Annotations and Drawing on Plots

Adding Text and Annotations

Reference:

ax.text(x, y, 'text') - Add text at coordinates
ax.annotate('text', xy=(x, y), xytext=(x2, y2)) - Add annotation with arrow
ax.arrow(x, y, dx, dy) - Add arrow
ax.axhline(y=value) - Add horizontal line
ax.axvline(x=value) - Add vertical line

Example:

# Annotate important points
fig, ax = plt.subplots(figsize=(10, 6))
ax.plot(data)

# Add text annotation
ax.text(50, data[50], 'Peak Value', fontsize=12, ha='center')

# Add arrow annotation
ax.annotate('Important Event',
           xy=(100, data[100]),
           xytext=(150, data[100] + 10),
           arrowprops=dict(arrowstyle='->', color='red'))

# Add reference lines
ax.axhline(y=data.mean(), color='gray', linestyle='--', alpha=0.7)
ax.axvline(x=50, color='gray', linestyle='--', alpha=0.7)

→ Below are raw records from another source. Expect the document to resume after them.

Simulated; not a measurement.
{"formula": "Y2CuB4O10", "space_group": "P2_1/c", "property": "Raman spectrum", "method": {"name": "harmonic modes at Γ, from force constants by displacements in r²SCAN, and Raman tensors by perturbation theory in PBEsol, with Placzek's formula for a powder's areas at 532 nm and 300 K, off resonance", "program": "The DFT code, with our own scripts for the modes, their symmetries and their areas", "known_error": "In our tests on 11 magnets with a gap, ten of them with a U, half of 62 measured Raman lines were met within 1.2%, and nine in ten within 3.8%."}, "notes": ["Strongest means of largest area. Widths aren't calculated, and a narrow line may stand taller.", "At third order the DFT code takes a magnet only in a GGA without a U, whose gap is usually far too narrow, and the response may then be several times too large. So the lines' areas, the permittivity and any longitudinal frequency are unsettled, and nothing that rests on them counts as a value.", "Only a few kinds of bond are examined in naming a mode's motion, so it may also stretch others.", "Scattering by magnons is left out.", "The remaining notes are on the crystal's structure and ground state.", "r²SCAN can choose the wrong magnetic order, or give one to a crystal that really has none."], "caution": "Some of these results are doubtful; see the notes after them.", "structure": {"cell": {"a": 4.567, "b": 7.258, "c": 9.321, "beta": 90.58}, "sites": [["Y", "4e", 0.0035, 0.1042, 0.6659], ["Cu", "2a", 0, 0, 0], ["B", "4e", 0.4615, 0.7336, 0.082], ["B", "4e", 0.4711, 0.0987, 0.1603], ["O", "4e", 0.2155, 0.5894, 0.3365], ["O", "4e", 0.2315, 0.6125, 0.0432], ["O", "4e", 0.3224, 0.5864, 0.6374], ["O", "4e", 0.3432, 0.1675, 0.2982], ["O", "4e", 0.3563, 0.2203, 0.0447]], "relaxed_in": "r²SCAN", "starting_structure": "a guess, made by putting other elements into another crystal's structure, and relaxing or resizing it with learned potentials"}, "values": {"lines_allowed_by_symmetry": 48, "strongest_line_cm-1": null, "strongest_line_percent_of_area": null, "strongest_line_efficiency_1e-9_per_cm_per_sr": null, "total_efficiency_1e-9_per_cm_per_sr": null, "lines": [{"frequency_cm-1": 129, "symmetry": "Ag", "area_percent_of_strongest": null, "kinetic_energy_and_motion": "Y 90%"}, {"frequency_cm-1": 141, "symmetry": "Bg", "area_percent_of_strongest": null, "kinetic_energy_and_motion": "Y 91%"}, {"frequency_cm-1": 153, "symmetry": "Ag", "area_percent_of_strongest": null, "kinetic_energy_and_motion": "Y 80%, O 18%"}, {"frequency_cm-1": 180, "symmetry": "Ag", "area_percent_of_strongest": null, "kinetic_energy_and_motion": "O 68%, Y 26%"}, {"frequency_cm-1": 190, "symmetry": "Bg", "area_percent_of_strongest": null, "kinetic_energy_and_motion": "O 71%, Y 25%"}, {"frequency_cm-1": 216, "symmetry": "Bg", "area_percent_of_strongest": null, "kinetic_energy_and_motion": "Y 70%, O 27%"}, {"frequency_cm-1": 222, "symmetry": "Ag", "area_percent_of_strongest": null, "kinetic_energy_and_motion": "O 49%, Y 39%"}, {"frequency_cm-1": 235, "symmetry": "Bg", "area_percent_of_strongest": null, "kinetic_energy_and_motion": "Y 50%, O 48%"}, {"frequency_cm-1": 246, "symmetry": "Ag", "area_percent_of_strongest": null, "kinetic_energy_and_motion": "O 49%, Y 42%"}, {"frequency_cm-1": 246, "symmetry": "Bg", "area_percent_of_strongest": null, "kinetic_energy_and_motion": "O 62%, Y 32%"}, {"frequency_cm-1": 304, "symmetry": "Bg", "area_percent_of_strongest": null, "kinetic_energy_and_motion": "O 76%, Y 16%"}, {"frequency_cm-1": 316, "symmetry": "Ag", "area_percent_of_strongest": null, "kinetic_energy_and_motion": "O 85%"}, {"frequency_cm-1": 335, "symmetry": "Ag", "area_percent_of_strongest": null, "kinetic_energy_and_motion": "O 86%"}, {"frequency_cm-1": 352, "symmetry": "Ag", "area_percent_of_strongest": null, "kinetic_energy_and_motion": "O 77%, B 21%"}, {"frequency_cm-1": 360, "symmetry": "Bg", "area_percent_of_strongest": null, "kinetic_energy_and_motion": "O 86%"}, {"frequency_cm-1": 390, "symmetry": "Bg", "area_percent_of_strongest": null, "kinetic_energy_and_motion": "O 81%, B 19%"}, {"frequency_cm-1": 399, "symmetry": "Ag", "area_percent_of_strongest": null, "kinetic_energy_and_motion": "O 88%"}, {"frequency_cm-1": 418, "symmetry": "Bg", "area_percent_of_strongest": null, "kinetic_energy_and_motion": "O 86%"}, {"frequency_cm-1": 418, "symmetry": "Ag", "area_percent_of_strongest": null, "kinetic_energy_and_motion": "O 92%"}, {"frequency_cm-1": 460, "symmetry": "Bg", "area_percent_of_strongest": null, "kinetic_energy_and_motion": "O 86%"}, {"frequency_cm-1": 468, "symmetry": "Ag", "area_percent_of_strongest": null, "kinetic_energy_and_motion": "O 88%"}, {"frequency_cm-1": 469, "symmetry": "Bg", "area_percent_of_strongest": null, "kinetic_energy_and_motion": "O 77%, B 21%"}, {"frequency_cm-1": 499, "symmetry": "Ag", "area_percent_of_strongest": null, "kinetic_energy_and_motion": "O 97%"}, {"frequency_cm-1": 503, "symmetry": "Bg", "area_percent_of_strongest": null, "kinetic_energy_and_motion": "O 94%"}, {"frequency_cm-1": 571, "symmetry": "Ag", "area_percent_of_strongest": null, "kinetic_energy_and_motion": "O 87%"}, {"frequency_cm-1": 576, "symmetry": "Bg", "area_percent_of_strongest": null, "kinetic_energy_and_motion": "O 66%, B 33%"}, {"frequency_cm-1": 606, "symmetry": "Bg", "area_percent_of_strongest": null, "kinetic_energy_and_motion": "O 94%"}, {"frequency_cm-1": 626, "symmetry": "Ag", "area_percent_of_strongest": null, "kinetic_energy_and_motion": "O 91%"}, {"frequency_cm-1": 644, "symmetry": "Ag", "area_percent_of_strongest": null, "kinetic_energy_and_motion": "O 74%, B 25%"}, {"frequency_cm-1": 677, "symmetry": "Bg", "area_percent_of_strongest": null, "kinetic_energy_and_motion": "O 79%, B 20%"}, {"frequency_cm-1": 693, "symmetry": "Ag", "area_percent_of_strongest": null, "kinetic_energy_and_motion": "B 60%, O 40%; stretches B–O"}, {"frequency_cm-1": 710, "symmetry": "Ag", "area_percent_of_strongest": null, "kinetic_energy_and_motion": "O 91%"}, {"frequency_cm-1": 719, "symmetry": "Bg", "area_percent_of_strongest": null, "kinetic_energy_and_motion": "O 63%, B 37%"}, {"frequency_cm-1": 732, "symmetry": "Bg", "area_percent_of_strongest": null, "kinetic_energy_and_motion": "O 71%, B 29%; stretches B–O"}, {"frequency_cm-1": 771, "symmetry": "Bg", "area_percent_of_strongest": null, "kinetic_energy_and_motion": "O 94%"}, {"frequency_cm-1": 781, "symmetry": "Ag", "area_percent_of_strongest": null, "kinetic_energy_and_motion": "O 78%, B 22%"}, {"frequency_cm-1": 803, "symmetry": "Bg", "area_percent_of_strongest": null, "kinetic_energy_and_motion": "O 71%, B 29%"}, {"frequency_cm-1": 803, "symmetry": "Ag", "area_percent_of_strongest": null, "kinetic_energy_and_motion": "B 59%, O 41%; stretches B–O"}, {"frequency_cm-1": 896, "symmetry": "Ag", "area_percent_of_strongest": null, "kinetic_energy_and_motion": "B 70%, O 30%; stretches B–O"}, {"frequency_cm-1": 928, "symmetry": "Bg", "area_percent_of_strongest": null, "kinetic_energy_and_motion": "B 75%, O 25%; stretches B–O"}, {"frequency_cm-1": 941, "symmetry": "Ag", "area_percent_of_strongest": null, "kinetic_energy_and_motion": "O 96%; stretches B–O"}, {"frequency_cm-1": 982, "symmetry": "Ag", "area_percent_of_strongest": null, "kinetic_energy_and_motion": "B 88%; stretches B–O"}, {"frequency_cm-1": 1000, "symmetry": "Bg", "area_percent_of_strongest": null, "kinetic_energy_and_motion": "B 63%, O 36%; stretches B–O"}, {"frequency_cm-1": 1018, "symmetry": "Bg", "area_percent_of_strongest": null, "kinetic_energy_and_motion": "B 61%, O 38%; stretches B–O"}, {"frequency_cm-1": 1035, "symmetry": "Ag", "area_percent_of_strongest": null, "kinetic_energy_and_motion": "B 74%, O 26%; stretches B–O"}, {"frequency_cm-1": 1046, "symmetry": "Bg", "area_percent_of_strongest": null, "kinetic_energy_and_motion": "B 72%, O 27%; stretches B–O"}, {"frequency_cm-1": 1095, "symmetry": "Ag", "area_percent_of_strongest": null, "kinetic_energy_and_motion": "B 72%, O 28%; stretches B–O"}, {"frequency_cm-1": 1104, "symmetry": "Bg", "area_percent_of_strongest": null, "kinetic_energy_and_motion": "B 66%, O 34%; stretches B–O"}], "optical_modes_by_where_symmetry_allows_them": {"Raman": "24Ag + 24Bg", "infrared": "26Au + 25Bu"}, "mean_electronic_permittivity_in_PBEsol": null}, "ground_state": {"method": "r²SCAN", "program": "dft", "energy_above_hull_meV_per_atom": 3, "magnetic_order": "ferromagnetic", "kind_of_order_is_decided_in_this_method": false}, "notes_on_the_results": {"notes": ["By the unsettled areas, the line of largest area, at 335 cm⁻¹ and of symmetry Ag, has an efficiency of 483 × 10⁻⁹ per cm and steradian, and 12% of the area of all the lines. Together, they have 4185 × 10⁻⁹ per cm and steradian.", "The line at 1035 cm⁻¹ is 79% as strong as the strongest, so the calculation's error could make them change places.", "In the vibration at 335 cm⁻¹, with the largest move of an atom taken as 0.1 Å, the first-order changes of length include −0.01 to +0.02 Å for B–O (1.41 to 1.54 Å long, and changing most at 1.52), −0.05 to +0.02 Å for Cu–O (1.93 to 2.32 Å long, and changing most at 2.04) and −0.06 to +0.11 Å for Y–O (2.21 to 2.58 Å long, and changing most at 2.44).", "For the three strongest lines by the unsettled areas, the sites with at least 15% of the kinetic energy are: O1 (45%) and O3 (24%) in the Ag line at 335 cm⁻¹; B2 (56%) and B1 (18%) in the Ag line at 1035 cm⁻¹; O1 (53%) in the Ag line at 499 cm⁻¹. An element's sites are numbered in the structure's order.", "With a least direct gap of only 0.73 eV in PBEsol, the Raman strengths are rough, and in our test a gap of 1.2 eV gave ZnO the wrong strongest line. They grow fast as a gap narrows, so any error in the gap shows in them, and a laser of 2.33 eV that is near the real gap, or above it, gives other strengths, by resonance.", "A separate calculation of its harmonic spectrum, by frozen waves, found no imaginary mode at its own wavevectors.", "The remaining notes are on the crystal's structure and ground state.", "The magnetic order is undecided, since the lowest states are too close to rank with confidence.", "Without a U, the gap in r²SCAN of a compound with moments on an open d shell can be several times too narrow."]}, "run_times": {"this_property": ["r²SCAN finite-difference Γ-point phonons with their ground state (34 atoms, 72 k-points, spin-polarised): 14 min on 16 vCPUs (AMD EPYC).", "PBEsol single point (34 atoms, 36 k-points, spin-polarised): 28 s on 4 vCPUs (Intel Xeon).", "PBEsol single point (34 atoms, 120 k-points, spin-polarised): 39 s on 16 vCPUs (Intel Xeon).", "PBEsol DFPT Raman tensors and χ⁽²⁾ with their ground state (34 atoms, 60 k-points, 96-point k-mesh for the field's response in a reduced basis, spin-polarised): 40 min on 16 vCPUs (Intel Xeon).", "PBEsol single point with band energies, 2 runs (34 atoms, 120 k-points, spin-polarised): 32 s (bands at 48 k-points) and 73 s (bands at 145 k-points) on 16 vCPUs (Intel Xeon).", "Together these used 15 vCPU-hours."]}}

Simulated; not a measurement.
{"molecule": "ReO3F", "what": "How fluorotrioxorhenium ionises, takes up an electron and breaks into ions, in the gas", "formula": "FO3Re", "about": "Each species is calculated as one molecule in vacuum, in its lowest form found. Molecules are chosen to fill series, and some have never been made.", "series": ["The ions of MO3F, in the gas", "The ions of ReO3X, in the gas", "The ions of ReOₙF, in the gas", "Ions by the loss of O from MO3F, in the gas", "Ions by the loss of O from ReO3X, in the gas", "Ions by the loss of O from ReOₙF, in the gas", "Ions by the loss of F from MO3F, in the gas", "Ions by the loss of X from ReO3X, in the gas", "Ions by the loss of F from ReOₙF, in the gas"], "method": {"program": "PySCF 2.15.1, with density fitting. Our own code converges most of its orbitals, by direct minimisation, moves the atoms, and does some of its sums in a faster order.", "structures": "Relaxed in ωB97X-D3(BJ) and def2-TZVP (def2-SVP on C and H past 12 atoms), with core potentials beyond Kr, and with diffuse s and p functions for an anion. Differences of its forces gave the harmonic vibrations.", "search": "A neutral's shapes, conformers and spins were searched with the learned potential OrbMol-v2, and then with DFT. Each ion was relaxed in its likely spins, first in def2-SVP, from the neutral's structure, from forms that the potential proposed and, with up to 8 atoms, from stretched and bent ones. It's the lowest form that any start reached, even if its bonds changed. Other isomers weren't searched for, and may lie lower.", "energies": "Differences of single points on those structures, with all electrons and scalar relativity (X2C), in x2c-TZVPPall with diffuse s, p and d functions (on H, x2c-TZVPall with a diffuse s). Each electronic state is the lowest found in ωB97X-D3(BJ), and the other methods start from it. Open shells are unrestricted, and so is a singlet where that was found to lower it. The main method is ωB97M-V, whose VV10 term is added after convergence, and B2GP-PLYP is a double hybrid. Each species has the spin that is lowest in ωB97M-V, unless all three other functionals put another lower. PBE0, and r²SCAN more so, tend to spread a hole or an extra electron too widely, which makes such ions too stable. An anion counts only if it holds its electron, in ωB97M-V and at its own structure, since the energy of one that doesn't depends on the basis.", "CCSD(T)": "On BHandHLYP's determinant of the same state, in x2c-QZVPPall with diffuse s to f functions (on H, x2c-TZVPPall with diffuse s and p). The empty orbitals are cut to the natural ones with fillings over about 10⁻⁴, and MP2 adds the rest. The valence is correlated, with the outer core of groups 1 to 12 and the filled d shell of groups 13 and 14. It isn't extrapolated to a complete basis.", "shared_terms": "Every method's value includes the same spin–orbit shift, from two-component X2C with Boettger's screening, in a split-valence basis, with 30% exact and 70% non-collinear Slater exchange, whose spin part is scaled where a transition metal's spin would otherwise change. In tests that scaling itself lowered a state by up to 0.14 eV (2% of an ionisation energy), and which states had it isn't recorded. The shift can also miss much of a degenerate level's lowering, which matters most in small radicals of heavy metals. Adiabatic values and thresholds are for 0 K, with the same unscaled zero-point energies. Vertical ones have none. An affinity is positive where the anion lies below the neutral.", "neutrals_whose_search_was_refined_in_PBE0-D3(BJ)_in_dft": ["ReO3F", "ReO3"]}, "checks_against_measurements": ["On 24 measured vertical ionisation energies of transition metals' compounds (d⁰ and d¹⁰ halides and oxides, metallocenes and two carbonyls), ωB97M-V is off by a mean of 0.22 eV (2.3%), which passes the limit of 5% that was set 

21.23], [-5.63, 3.96, 21.22], [-8.31, 0.52, 21.69], [-6.51, 6.4, 21.75], [-5.69, 2.28, 21.86], [-9.11, 4.72, 21.81], [-8.24, 3.47, 22.65], [-6.58, 3.52, 22.68], [-5.69, 5.08, 22.56], [-9.22, 1.96, 22.62], [-9.13, 4.73, 23.54], [-5.65, 2.29, 23.64], [-5.71, 4.03, 24.1], [-9.11, 3.0, 24.12], [-7.75, 4.25, 36.39], [-9.07, 5.85, 35.49], [-1.15, 5.05, 34.68], [-7.3, 5.0, 34.1], [-9.7, 2.14, 33.41], [-9.4, 5.55, 33.21], [-0.79, 3.9, 32.52], [-9.71, 0.39, 31.8], [-9.23, 2.74, 31.06], [-7.94, 4.52, 30.34], [-1.22, 3.29, 30.22], [-9.14, 6.26, 29.52], [-1.23, 5.1, 28.72], [-7.48, 5.15, 28.05], [-9.66, 2.28, 27.24], [-9.6, 5.66, 27.23], [-0.8, 4.01, 26.28], [-6.36, 5.11, 25.68], [-7.55, 1.11, 23.43], [-1.47, 0.97, 24.63], [-0.94, 6.59, 36.39], [-2.54, 1.17, 35.49], [-4.69, 0.37, 34.68], [-0.77, 0.32, 34.1], [-2.89, 4.48, 33.41], [-2.87, 0.87, 33.21], [-4.06, 6.24, 32.52], [-2.9, 2.73, 31.8], [-2.42, 5.08, 31.06], [-1.13, 6.86, 30.34], [-4.48, 5.63, 30.22], [-2.61, 1.6, 29.52], [-4.82, 0.44, 28.8], [-0.92, 0.48, 28.07], [-2.92, 4.42, 27.09], [-3.07, 0.84, 27.36], [-4.22, 6.24, 26.59], [-9.62, 0.45, 25.86], [-2.48, 4.44, 24.56], [-3.78, 6.49, 24.4], [-4.49, 1.91, 36.39], [-5.81, 3.51, 35.49], [-7.96, 2.71, 34.68], [-4.04, 2.66, 34.1], [-6.15, 6.82, 33.41], [-6.13, 3.21, 33.21], [-7.6, 1.56, 32.52], [-6.17, 5.07, 31.8], [-5.96, 0.4, 31.06], [-4.68, 2.18, 30.34], [-8.03, 0.95, 30.22], [-5.86, 3.94, 29.48], [-7.97, 2.78, 28.73], [-4.24, 2.75, 27.98], [-6.29, 7.01, 27.28], [-6.29, 3.37, 27.11], [-7.9, 2.27, 25.61], [-2.9, 2.45, 25.76], [-5.86, 0.82, 25.11], [-8.05, 6.17, 24.5]], "relaxed_positions_A": [[-4.2, 3.04, 6.81], [-0.55, 3.97, 6.81], [-0.55, 2.41, 7.33], [-4.21, 4.59, 7.34], [-3.18, 3.44, 8.13], [-1.57, 3.57, 8.13], [-0.63, 5.17, 8.16], [-4.12, 1.84, 8.16], [-4.07, 4.7, 9.01], [-0.68, 2.31, 9.01], [-1.49, 6.45, 9.01], [-3.27, 0.56, 9.01], [-0.59, 4.02, 9.55], [-4.16, 2.99, 9.56], [-3.07, 5.89, 9.62], [-1.68, 1.13, 9.62], [-0.56, 6.93, 10.51], [-4.2, 0.08, 10.51], [-3.18, 1.53, 10.51], [-1.58, 5.48, 10.51], [-1.67, 1.17, 11.38], [-3.09, 5.85, 11.38], [-4.18, 2.99, 11.5], [-0.58, 4.03, 11.5], [-3.24, 0.52, 11.94], [-1.52, 6.5, 11.94], [-0.7, 2.33, 12.08], [-4.06, 4.69, 12.08], [-3.21, 3.44, 12.95], [-1.55, 3.58, 12.95], [-0.54, 5.06, 12.95], [-4.21, 1.96, 12.95], [-4.06, 4.69, 13.82], [-0.7, 2.33, 13.82], [-1.52, 6.5, 13.95], [-3.24, 0.52, 13.95], [-0.58, 4.03, 14.39], [-4.18, 2.99, 14.39], [-3.08, 5.84, 14.52], [-1.68, 1.18, 14.52], [-0.55, 6.95, 15.4], [-4.21, 0.07, 15.4], [-3.2, 1.55, 15.4], [-1.56, 5.47, 15.4], [-1.68, 1.18, 16.27], [-3.08, 5.84, 16.27], [-4.18, 2.99, 16.4], [-0.58, 4.03, 16.4], [-3.24, 0.52, 16.84], [-1.52, 6.5, 16.84], [-0.7, 2.33, 16.97], [-4.06, 4.69, 16.97], [-3.21, 3.44, 17.84], [-1.55, 3.58, 17.84], [-0.54, 5.06, 17.84], [-4.21, 1.96, 17.84], [-4.06, 4.69, 18.72], [-0.7, 2.33, 18.72], [-1.52, 6.5, 18.85], [-3.24, 0.52, 18.85], [-0.59, 4.03, 19.29], [-4.17, 2.99, 19.29], [-3.09, 5.84, 19.43], [-1.67, 1.18, 19.43], [-0.56, 6.94, 20.3], [-4.2, 0.08, 20.3], [-3.19, 1.54, 20.3], [-1.57, 5.48, 20.29], [-1.67, 1.15, 21.2], [-3.08, 5.86, 21.19], [-4.16, 2.99, 21.27], [-0.58, 4.04, 21.31], [-3.26, 0.57, 21.8], [-1.48, 6.45, 21.79], [-0.71, 2.33, 21.88], [-4.08, 4.68, 21.83], [-3.21, 3.48, 22.73], [-1.5, 3.62, 22.79], [-0.56, 5.17, 22.7], [-4.11, 1.91, 22.67], [-4.26, 4.73, 23.55], [-0.55, 2.37, 23.61], [-0.51, 4.04, 24.25], [-4.15, 3.03, 24.19], [-9.24, 3.04, 6.81], [-5.59, 3.97, 6.81], [-5.59, 2.41, 7.33], [-9.24, 4.59, 7.34], [-8.22, 3.44, 8.13], [-6.61, 3.57, 8.13], [-5.67, 5.17, 8.16], [-9.16, 1.84, 8.16], [-9.11, 4.7, 9.01], [-5.72, 2.31, 9.01], [-6.52, 6.45, 9.01], [-8.31, 0.56, 9.01], [-5.63, 4.02, 9.55], [-9.2, 2.99, 9.56], [-8.11, 5.89, 9.62], [-6.72, 1.13, 9.62], [-5.6, 6.93, 10.51], [-9.23, 0.08, 10.51], [-8.21, 1.53, 10.51], [-6.62, 5.48, 10.51], [-6.7, 1.17, 11.38], [-8.13, 5.85, 11.38], [-9.22, 2.99, 11.5], [-5.62, 4.03, 11.5], [-8.28, 0.52, 11.94], [-6.56, 6.5, 11.94], [-5.74, 2.33, 12.08], [-9.09, 4.69, 12.08], [-8.25, 3.44, 12.95], [-6.59, 3.58, 12.95], [-5.58, 5.06, 12.95], [-9.25, 1.96, 12.95], [-9.09, 4.69, 13.82], [-5.74, 2.33, 13.82], [-6.56, 6.5, 13.95], [-8.28, 0.52, 13.95], [-5.62, 4.03, 14.39], [-9.22, 2.99, 14.39], [-8.12, 5.84, 14.52], [-6.71, 1.18, 14.52], [-5.59, 6.95, 15.4], [-9.25, 0.07, 15.4], [-8.24, 1.55, 15.4], [-6.59, 5.47, 15.4], [-6.71, 1.18, 16.27], [-8.12, 5.84, 16.27], [-9.22, 2.99, 16.4], [-5.62, 4.03, 16.4], [-8.28, 0.52, 16.84], [-6.56, 6.5, 16.84], [-5.74, 2.33, 16.97], [-9.09, 4.69, 16.97], [-8.25, 3.44, 17.84], [-6.59, 3.58, 17.84], [-5.58, 5.06, 17.84], [-9.25, 1.96, 17.84], [-9.09, 4.69, 18.72], [-5.74, 2.33, 18.72], [-6.56, 6.5, 18.85], [-8.28, 0.52, 18.85], [-5.62, 4.02, 19.29], [-9.22, 3.0, 19.29], [-8.12, 5.84, 19.41], [-6.7, 1.17, 19.42], [-5.58, 6.93, 20.29], [-9.25, 0.06, 20.28], [-8.22, 1.54, 20.28], [-6.6, 5.46, 20.26], [-6.7, 1.13, 21.19], [-8.11, 5.84, 21.15], [-9.22, 3.02, 21.27], [-5.62, 3.95, 21.26], [-8.29, 0.51, 21.71], [-6.52, 6.4, 21.77], [-5.69, 2.26, 21.92], [-9.09, 4.71, 21.85], [-8.24, 3.46, 22.7], [-6.58, 3.52, 22.74], [-5.69, 5.09, 22.6], [-9.21, 1.96, 22.67], [-9.11, 4.73, 23.58], [-5.65, 2.29, 23.7], [-5.7, 4.04, 24.14], [-9.09, 2.98, 24.19], [-7.8, 4.23, 36.43], [-9.12, 5.83, 35.53], [-1.2, 5.03, 34.73], [-7.35, 4.98, 34.14], [-9.74, 2.12, 33.45], [-9.44, 5.53, 33.25], [-0.84, 3.88, 32.56], [-9.76, 0.37, 31.84], [-9.28, 2.72, 31.1], [-7.99, 4.5, 30.38], [-1.26, 3.27, 30.26], [-9.18, 6.23, 29.56], [-1.3, 5.07, 28.79], [-7.53, 5.11, 28.06], [-9.72, 2.2, 27.3], [-9.67, 5.54, 27.28], [-0.88, 3.92, 26.32], [-6.31, 5.19, 25.72], [-7.51, 1.09, 23.48], [-1.5, 1.01, 24.7], [-0.99, 6.57, 36.43], [-2.59, 1.15, 35.53], [-4.74, 0.35, 34.73], [-0.82, 0.3, 34.14], [-2.93, 4.46, 33.45], [-2.91, 0.85, 33.25], [-4.1, 6.22, 32.56], [-2.95, 2.71, 31.84], [-2.47, 5.06, 31.1], [-1.18, 6.84, 30.38], [-4.53, 5.61, 30.26], [-2.67, 1.59, 29.57], [-4.87, 0.42, 28.85], [-0.94, 0.4, 28.13], [-2.99, 4.41, 27.16], [-3.08, 0.83, 27.43], [-4.26, 6.26, 26.62], [-9.72, 0.34, 25.94], [-2.5, 4.39, 24.61], [-3.76, 6.49, 24.46], [-4.53, 1.89, 36.43], [-5.85, 3.49, 35.53], [-8.01, 2.69, 34.73], [-4.08, 2.64, 34.14], [-6.2, 6.8, 33.45], [-6.18, 3.19, 33.25], [-7.65, 1.54, 32.56], [-6.22, 5.05, 31.84], [-6.01, 0.38, 31.1], [-4.72, 2.16, 30.38], [-8.07, 0.93, 30.26], [-5.91, 3.91, 29.5], [-7.99, 2.77, 28.76], [-4.35, 2.71, 27.98], [-6.34, 7.02, 27.35], [-6.38, 3.36, 27.02], [-7.97, 2.04, 25.7], [-2.92, 2.44, 25.83], [-5.85, 0.75, 25.14], [-8.04, 6.19, 24.56]], "largest_force_eV_per_A": 0.084}, "notes_on_the_results": {"warnings": ["Alone, the slab of B has states deep in its gap, as a face that isn't fully reconstructed does. Its bare levels, the dipole and the work may therefore be far from a real surface's, and so may the line-up where the crystals hardly bond.", "The Fermi level has reached r²SCAN's own valence band, whose carriers hold it back, so the barriers are less sure. The edges are read just behind the relaxed atoms.", "A negative barrier's size isn't reliable, since the edges were corrected after the charge had settled, and the k-mesh misses the band's extremum. It means that there is little or no barrier, and that the other is about the gap.", "The joined cell has rearranged, moving an atom of Ni in Ni₃Se₂ by 2.9 Å, and another search could end elsewhere.", "The crystals have begun to react or mix, and the values include that. These atoms have lost at least half of their shortest bonds to their own crystal, and are bonded to the other: 1 Ni of Ni₃Se₂ (from Se to B) and 1 Se of Ni₃Se₂ (from Ni to B)."]}, "run_times": ["structure search with the learned potential PET-MAD and D3 (228 atoms): 651 s on 16 vCPUs (AMD EPYC).", "r²SCAN+rVV10 potentials and edges of a bulk crystal in our DFT code (12 atoms): 4 s on 16 vCPUs (AMD EPYC).", "HSE06 band edges of a bulk crystal in our DFT code (12 atoms): 7 s on 16 vCPUs (Intel Xeon).", "r²SCAN+rVV10 relaxation of a slab in our DFT code, 3 runs (60 to 228 atoms): 103 to 664 s each on 16 vCPUs (AMD EPYC, Intel Xeon).", "r²SCAN+rVV10 single point of a slab in our DFT code, 3 runs (60 to 228 atoms): 100 to 769 s each on 16 vCPUs (Intel Xeon)."]}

Drawing Shapes and Patches

Reference:

from matplotlib.patches import Rectangle, Circle, Polygon

# Add shapes to plots
rect = Rectangle((x, y), width, height, color='blue', alpha=0.3)
circle = Circle((x, y), radius, color='red', alpha=0.3)
polygon = Polygon([(x1, y1), (x2, y2), (x3, y3)], color='green', alpha=0.3)

ax.add_patch(rect)
ax.add_patch(circle)
ax.add_patch(polygon)

matplotlib Configuration

Global Configuration

Reference:

plt.rcParams - Access all configuration parameters
plt.rc('font', size=12) - Set font size
plt.rc('figure', figsize=(8, 6)) - Set default figure size
plt.rcdefaults() - Reset to defaults

Example:

# Custom matplotlib configuration
plt.rcParams.update({
    'font.size': 12,
    'font.family': 'serif',
    'axes.linewidth': 1.2,
    'axes.grid': True,
    'grid.alpha': 0.3,
    'figure.figsize': (10, 6),
    'savefig.dpi': 300,
    'savefig.bbox': 'tight'
})

# Create plot with custom settings
fig, ax = plt.subplots()
ax.plot(data)

Style Sheets

Reference:

# Available styles
plt.style.available  # List all available styles

# Use a style
plt.style.use('seaborn-v0_8')
plt.style.use('ggplot')
plt.style.use('bmh')

# Create custom style
plt.style.use({
    'figure.facecolor': 'white',
    'axes.facecolor': 'lightgray',
    'axes.grid': True,
    'grid.color': 'white'
})

Advanced pandas Plotting

Subplot Layouts

Reference:

# Advanced subplot options
df.plot(subplots=True, layout=(2, 2), sharex=True, sharey=True)
df.plot(subplots=True, figsize=(12, 8), title='Custom Title')

Stacked and Grouped Plots

Reference:

# Stacked bar plots
df.plot.bar(stacked=True, alpha=0.7)

# Grouped bar plots
df.plot.bar(x='category', y='value', color=['red', 'blue', 'green'])

# Area plots
df.plot.area(alpha=0.7, stacked=True)

Advanced seaborn Features

Statistical Visualization

Reference:

sns.pairplot() - Pairwise relationships
sns.jointplot() - Joint distributions
sns.violinplot() - Distribution shapes
sns.heatmap() - Correlation matrices
sns.clustermap() - Hierarchical clustering heatmap

Example:

# Advanced seaborn statistical plots
fig, axes = plt.subplots(2, 2, figsize=(15, 12))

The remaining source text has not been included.